A series of undercover videos exposing incidents of corruption and child abuse by representatives of the New Jersey Education Association (NJEA) were discussed at a May 31 New Jersey State Senate hearing.
The videos, filmed by Project Veritas, a non-profit specializing in undercover journalism, include candid admissions by members of the NJEA union that they covered up sexual and physical abuse of children, and also worked with accused teachers to reduce the perceived weight of such crimes.
After viewing the videos, State Sen. Teresa Ruiz (D) said during the hearing, “It is some of the most disturbing conversation that in my entire life I have had to be witness to.”
— Project Veritas (@Project_Veritas) June 4, 2018
She noted the videos include union representatives referring to students as “scumbags,” making derogatory comments about groups such as Hispanic children, and making similar objectionable statements.
The videos include union members stating that incidents only “happened” if there was a witness, Ruiz notes, and union members also give directions on how to cover-up incidents.
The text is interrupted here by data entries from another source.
First-principles data

r2SCAN run on intermetallic V₇Sn in No. 139, 119Sn Mössbauer spectroscopy finished: Sn Mössbauer isomer shift with respect to CaSnO₃ or SnO₂ = 1.40 mm/s, Sn Mössbauer ΔEQ = -0.27 mm/s, electric field gradient Vzz at Sn = 3.28 ×10²¹ V/m², Sn quadrupolar asymmetry parameter ηQ = 0.14
r2SCAN run on manganese nickel antimonide (MnNi₁₂Sb₃) in No. 123 finished: Mn–Ni nearest-neighbor distance = 2.51 Å, Ni–Ni nearest-neighbor distance = 2.51 Å, Ni–Sb nearest-neighbor distance = 2.59 Å
r2SCAN run on intermetallic Sc₂Mg₃Ag₄ in No. 164 finished: N(EF) = 0.57 per eV per atom
r2SCAN run on intermetallic Zr₂AgZn in No. 123 finished: ΔHf = -0.14 eV atom⁻¹
r2SCAN+rVV10 run on Rb2PbCl4F2 in C2/m finished: volume per atom = 25.1 Å3/atom
r2SCAN+rVV10 run on nickel rhodium telluride (NiRhTe₄) in No. 10 finished: stiffness coefficient c46 = 7.6 GPa
r2SCAN run on lithium calcium nitride (Li₂Ca₃N₆) in No. 51 finished: plasma energy ħω_p = 2.07 eV, rms Fermi velocity ⟨v_F²⟩^(1/2) = 2.81 ×10⁵ m/s, figure of merit ρ0λ = 36.8 ×10⁻¹⁶ Ω m², minimum plasma energy ħω_p = 1.22 eV, plasma frequency along the direction where it is highest = 3.14 eV, product of resistivity and electron mean free path along the most favourable axis = 17.1 ×10⁻¹⁶ Ω m²
r2SCAN run on intermetallic BaPdAl₄ in No. 51 finished: bulk modulus B0 = 56 GPa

She adds, “even when asked what will it take to remove a teacher from a classroom, someone refers to blood or even rape.”
NJEA Executive Director Ed Richardson issued a rebuttal at the hearing, claiming that the undercover journalists gained access to the local NJEA offices using “false pretexts” and made false allegations. He also claimed that there were “dishonest tactics” used to edit the videos.
Ruiz responded, stating “That this group came in disingenuously and [was] set up, I cannot accept that.”
As an example, she pointed to a video where an NJEA representative presented a file to the undercover reporter, stated on video that it was of a teacher that had sex with a student, and told the undercover reporter, “You’re not going to jail. You know what this file is about? It’s about whether you’re going to keep your pension.”
Richardson noted the NJEA has commissioned an independent review.